• _WHAT NEEDS TO BE DONE_: Copy out the whole listing below exactly.

• _SOURCE DATA_:

*** Block opens ***

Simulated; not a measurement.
{"formula": "Al6Ge5", "space_group": "R-3c", "property": "quasiparticle band gap", "method": {"name": "G₀W₀ from r²SCAN, without phonons or spin–orbit coupling, but for the values that name the coupling", "program": "dft", "known_error": "In our tests on 44 semiconductors without heavy atoms, none an oxide, G₀W₀ from r²SCAN missed the measured band gap by 0.15 eV on average, and was more often too wide."}, "notes": ["For the gap with spin–orbit coupling, each band edge is moved as the coupling moves it in r²SCAN.", "The DFT code gives the quasiparticle levels, and our own scripts extrapolate them in plane waves and k-points and interpolate them onto a denser mesh of k-points.", "Coordinates of k are in the reciprocal axes of the conventional cell."], "structure": {"cell": {"a": 11.456, "c": 11.665}, "sites": [["Al", "36f", 0.0763, 0.2388, 0.4091], ["Ge", "12c", 0, 0, 0.1435], ["Ge", "18e", 0.3498, 0, 0.25]], "relaxed_in": "r²SCAN", "starting_structure": "a calculated one from the Materials Project"}, "values": {"band_gap_eV": 0.86, "gap_type": "indirect", "valence_top_at": "Γ", "conduction_bottom_at": "near k = (0.32, 0.36, 0.18)", "least_direct_gap_eV": 1.11, "least_direct_gap_at": "near k = (0, 0.13, 0.21)", "numerical_error_eV": 0.06, "quasiparticle_weight_at_valence_top": 0.76, "quasiparticle_weight_at_conduction_bottom": 0.77, "gap_between_the_same_states_in_r²SCAN_eV": 0.68, "gap_between_the_same_states_with_bare_exchange_eV": 4.6, "band_gap_with_spin_orbit_eV": 0.81, "least_direct_gap_with_spin_orbit_eV": 1.09}, "ground_state": {"method": "r²SCAN", "program": "dft", "energy_above_hull_meV_per_atom": 47, "band_gap_eV": 0.68, "magnetic_order": "none"}, "notes_on_the_results": {"notes": ["On 32 k-points, with the screening and the empty bands cut off at 100 eV, G₀W₀'s gap is an unconverged 0.76 eV. Extrapolating the mesh, from 16 and 32 points, changes that by 0.00 eV. Extrapolating the basis, by runs with harder PAW files and cutoffs of up to 260 eV on a coarser mesh, and by a remainder that is fitted to higher cutoffs in small cells, changes it by +0.10 eV. An edge lies between the mesh's points, where the correction is interpolated. The numerical error is about ±0.06 eV, mostly from the basis."]}, "run_times": {"this_property": ["G₀W₀@r²SCAN quasiparticle energies with their ground state, 3 runs (22 atoms): from 30 s (16 k-points, 1,091 bands, 100 eV screening cutoff) to 85 s (1 k-point, 4,343 bands, 260 eV screening cutoff) on 16 vCPUs (AMD EPYC), summing to 2.8 min.", "G₀W₀@r²SCAN quasiparticle energies with their ground state, 3 runs (22 atoms, 1 k-point): from 16 s (1,091 bands, 100 eV screening cutoff) to 99 s (2,263 bands, 165 eV screening cutoff) on 4 vCPUs (AMD EPYC), summing to 2.6 min.", "r²SCAN single point with band energies, 2 runs (22 atoms, 54 k-points): 10 s (bands at 3 k-points) and 11 s (bands at 6 k-points) on 4 vCPUs (AMD EPYC).", "r²SCAN+SOC single point with band energies (22 atoms, 54 k-points, with a search for the band edges over many further k-points): 21 s on 16 vCPUs (AMD EPYC).", "Together these used 63 vCPU-minutes."]}}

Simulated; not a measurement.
{"formula": "CoSO4", "space_group": "Pmn2_1", "property": "altermagnetism and spin splitting", "method": {"name": "r²SCAN+U (U = 2.3 eV on Co)", "program": "dft", "known_error": "Its classing of a given order agreed with a second analysis for all 137 antiferromagnets in our tests, so it is as sure as the calculated order and structure."}, "notes": ["These values belong to the calculated collinear order, which may well not be the real one, and another order would have others.", "The remaining notes are on the crystal's structure and ground state.", "In our tests on oxides, the gap in r²SCAN with a U missed measured ones by 0.5 eV on average, and was about as often too wide as too narrow.", "r²SCAN+U can choose the wrong magnetic order, or give one to a crystal that really has none."], "values": {"is_altermagnet": false, "largest_spin_moment_within_a_sphere_μB": 2.63, "best_other_order_less_best_altermagnet_meV_per_magnetic_atom": -3.2}, "measured": ["Measured on CoSO4 (β, Pnma): ordered moment 3.84 μB (for Co, 4.2 K, neutron diffraction).", "Measured on CoSO4 (Pnma): ordered moment 3.22 μB (for Co, 4.2 K, neutron diffraction).", "Measured on CoSO4 (β, Pnma): ordered moment 3.2 μB (powder, for Co, non-collinear antiferromagnetic state, low temperature, neutron diffraction)."], "structure": {"cell": {"a": 5.904, "b": 4.708, "c": 4.676}, "sites": [["Co", "2a", 0, 0.0868, 0], ["S", "2a", 0, 0.6694, 0.4293], ["O", "2a", 0, 0.3736, 0.3403], ["O", "2a", 0, 0.6983, 0.74], ["O", "4b", 0.1989, 0.8238, 0.2995]], "relaxed_in": "r²SCAN+U (U = 2.3 eV on Co)", "starting_structure": "a calculated one from the Open Quantum Materials Database"}, "ground_state": {"method": "r²SCAN+U", "program": "dft", "energy_above_hull_meV_per_atom": 38, "magnetic_order": "antiferromagnetic"}, "notes_on_the_results": {"notes": ["In the calculated order, spins are opposed in half of the Co–Co pairs at 3.85 Å and in none at 4.68 Å. The real crystal's pattern can be another.", "It isn't an altermagnet, since a translation takes one spin's atoms to the other's, which makes the two spins' bands the same at every k-point. Of the orders that were searched, the best altermagnet lies 3.2 meV per Co higher. That compares the best order of each sort on the structure and k-points of the search's rougher runs, and so leaves out what each gains by relaxing.", "The remaining notes are on the crystal's structure and ground state.", "The crystal lies 38 meV per atom above another structure of this formula, one from the Materials Project in space group Cmcm."]}}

*** Block closes ***

• _REPLY_:
Simulated; not a measurement.
{"formula": "Al6Ge5", "space_group": "R-3c", "property": "quasiparticle band gap", "method": {"name": "G₀W₀ from r²SCAN, without phonons or spin–orbit coupling, but for the values that name the coupling", "program": "dft", "known_error": "In our tests on 44 semiconductors without heavy atoms, none an oxide, G₀W₀ from r²SCAN missed the measured band gap by 0.15 eV on average, and was more often too wide."}, "notes": ["For the gap with spin–orbit coupling, each band edge is moved as the coupling moves it in r²SCAN.", "The DFT code gives the quasiparticle levels, and our own scripts extrapolate them in plane waves and k-points and interpolate them onto a denser mesh of k-points.", "Coordinates of k are in the reciprocal axes of the conventional cell."], "structure": {"cell": {"a": 11.456, "c": 11.665}, "sites": [["Al", "36f", 0.0763, 0.2388, 0.4091], ["Ge", "12c", 0, 0, 0.1435], ["Ge", "18e", 0.3498, 0, 0.25]], "relaxed_in": "r²SCAN", "starting_structure": "a calculated one from the Materials Project"}, "values": {"band_gap_eV": 0.86, "gap_type": "indirect", "valence_top_at": "Γ", "conduction_bottom_at": "near k = (0.32, 0.36, 0.18)", "least_direct_gap_eV": 1.11, "least_direct_gap_at": "near k = (0, 0.13, 0.21)", "numerical_error_eV": 0.06, "quasiparticle_weight_at_valence_top": 0.76, "quasiparticle_weight_at_conduction_bottom": 0.77, "gap_between_the_same_states_in_r²SCAN_eV": 0.68, "gap_between_the_same_states_with_bare_exchange_eV": 4.6, "band_gap_with_spin_orbit_eV": 0.81, "least_direct_gap_with_spin_orbit_eV": 1.09}, "ground_state": {"method": "r²SCAN", "program": "dft", "energy_above_hull_meV_per_atom": 47, "band_gap_eV": 0.68, "magnetic_order": "none"}, "notes_on_the_results": {"notes": ["On 32 k-points, with the screening and the empty bands cut off at 100 eV, G₀W₀'s gap is an unconverged 0.76 eV. Extrapolating the mesh, from 16 and 32 points, changes that by 0.00 eV. Extrapolating the basis, by runs with harder PAW files and cutoffs of up to 260 eV on a coarser mesh, and by a remainder that is fitted to higher cutoffs in small cells, changes it by +0.10 eV. An edge lies between the mesh's points, where the correction is interpolated. The numerical error is about ±0.06 eV, mostly from the basis."]}, "run_times": {"this_property": ["G₀W₀@r²SCAN quasiparticle energies with their ground state, 3 runs (22 atoms): from 30 s (16 k-points, 1,091 bands, 100 eV screening cutoff) to 85 s (1 k-point, 4,343 bands, 260 eV screening cutoff) on 16 vCPUs (AMD EPYC), summing to 2.8 min.", "G₀W₀@r²SCAN quasiparticle energies with their ground state, 3 runs (22 atoms, 1 k-point): from 16 s (1,091 bands, 100 eV screening cutoff) to 99 s (2,263 bands, 165 eV screening cutoff) on 4 vCPUs (AMD EPYC), summing to 2.6 min.", "r²SCAN single point with band energies, 2 runs (22 atoms, 54 k-points): 10 s (bands at 3 k-points) and 11 s (bands at 6 k-points) on 4 vCPUs (AMD EPYC).", "r²SCAN+SOC single point with band energies (22 atoms, 54 k-points, with a search for the band edges over many further k-points): 21 s on 16 vCPUs (AMD EPYC).", "Together these used 63 vCPU-minutes."]}}

Simulated; not a measurement.
{"formula": "CoSO4", "space_group": "Pmn2_1", "property": "altermagnetism and spin splitting", "method": {"name": "r²SCAN+U (U = 2.3 eV on Co)", "program": "dft", "known_error": "Its classing of a given order agreed with a second analysis for all 137 antiferromagnets in our tests, so it is as sure as the calculated order and structure."}, "notes": ["These values belong to the calculated collinear order, which may well not be the real one, and another order would have others.", "The remaining notes are on the crystal's structure and ground state.", "In our tests on oxides, the gap in r²SCAN with a U missed measured ones by 0.5 eV on average, and was about as often too wide as too narrow.", "r²SCAN+U can choose the wrong magnetic order, or give one to a crystal that really has none."], "values": {"is_altermagnet": false, "largest_spin_moment_within_a_sphere_μB": 2.63, "best_other_order_less_best_altermagnet_meV_per_magnetic_atom": -3.2}, "measured": ["Measured on CoSO4 (β, Pnma): ordered moment 3.84 μB (for Co, 4.2 K, neutron diffraction).", "Measured on CoSO4 (Pnma): ordered moment 3.22 μB (for Co, 4.2 K, neutron diffraction).", "Measured on CoSO4 (β, Pnma): ordered moment 3.2 μB (powder, for Co, non-collinear antiferromagnetic state, low temperature, neutron diffraction)."], "structure": {"cell": {"a": 5.904, "b": 4.708, "c": 4.676}, "sites": [["Co", "2a", 0, 0.0868, 0], ["S", "2a", 0, 0.6694, 0.4293], ["O", "2a", 0, 0.3736, 0.3403], ["O", "2a", 0, 0.6983, 0.74], ["O", "4b", 0.1989, 0.8238, 0.2995]], "relaxed_in": "r²SCAN+U (U = 2.3 eV on Co)", "starting_structure": "a calculated one from the Open Quantum Materials Database"}, "ground_state": {"method": "r²SCAN+U", "program": "dft", "energy_above_hull_meV_per_atom": 38, "magnetic_order": "antiferromagnetic"}, "notes_on_the_results": {"notes": ["In the calculated order, spins are opposed in half of the Co–Co pairs at 3.85 Å and in none at 4.68 Å. The real crystal's pattern can be another.", "It isn't an altermagnet, since a translation takes one spin's atoms to the other's, which makes the two spins' bands the same at every k-point. Of the orders that were searched, the best altermagnet lies 3.2 meV per Co higher. That compares the best order of each sort on the structure and k-points of the search's rougher runs, and so leaves out what each gains by relaxing.", "The remaining notes are on the crystal's structure and ground state.", "The crystal lies 38 meV per atom above another structure of this formula, one from the Materials Project in space group Cmcm."]}}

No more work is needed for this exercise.